All this from a kid strapped into a booster seat.
“Sing me something,” I challenged this self-proclaimed music connoisseur. “Sing me one song.”
I didn’t have to ask Ivan twice. He cleared his throat and warmed up with a song about a “Dance Monkey.” Then he moved on to a tune about an “Astronaut in the Ocean,” switching out an inappropriate word with a safe one, a slight change in the lyrics probably demanded by his mother.

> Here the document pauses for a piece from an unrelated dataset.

Compound & Symmetry & System & Theory & Remark & Result \\
\hline
the reaction SiH3F* → SiH3* + F* on Si-terminated tetragonal MoSi2(112) & - & - & r2SCAN+rVV10//rev-vdW-DF2 & the same calculation in rev-vdW-DF2 missed its lab check & forward activation barrier from the adsorbed reactant 0.71 eV; transition-state level on the energy profile, with the gas-phase reactant as zero 0.41 eV \\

After that, Ivan finished with another song I’d never heard of, and I am pretty sure if he wasn’t buckled down — I mean buckled in — he would have broken out into his Travis Kelce dance. I listened to my grandson sing like he was on stage, blurring the words he didn’t know, and then, belting out the chorus.
When he was done I just looked at him and asked, “Whatever happened to ‘Wheels on the Bus’ or ‘Itsy-Bitsy Spider’?”
“Queenie,” Ivan said, speaking my grandma name in a voice that resembled his mother’s when she is losing patience. “Those songs are totally preschool.”
How in the world did I get to this place? Sitting in a car with my own flesh and blood who doesn’t appreciate the Beatles, Rolling Stones or Conway Twitty? The next thing I know, my grandson will be discounting The Animals, Queen, and Howlin’ Wolf, telling me they are old news and he just doesn’t get it.
Something had to be done.
Finally, I sighed and turned around to switch my music to a local rock radio station, and, more important, to get this kid home. Immediately, Ivan started swaying to the beat of the music; the best sway you can muster while buckled in a booster seat. My grandson seemed to be very familiar with the songs the station played while I knew very, very few of them.
Perhaps that 6-year-old unknowingly taught me a much-needed lesson that day. I probably should broaden my horizons and open doors to totally new sounds with totally new words and totally new names.
Maybe, I should apply this advice to more than just music.
Having decided, I turned up the music and drove Ivan home, all while he was singing away in the backseat. This kid doesn’t know the words to a single rock ‘n’ roll tune, but these songs, these words, these beats he seemed to have down — which only increased my resolve to get him home.
I totally needed to have a talk with his mother. Totally.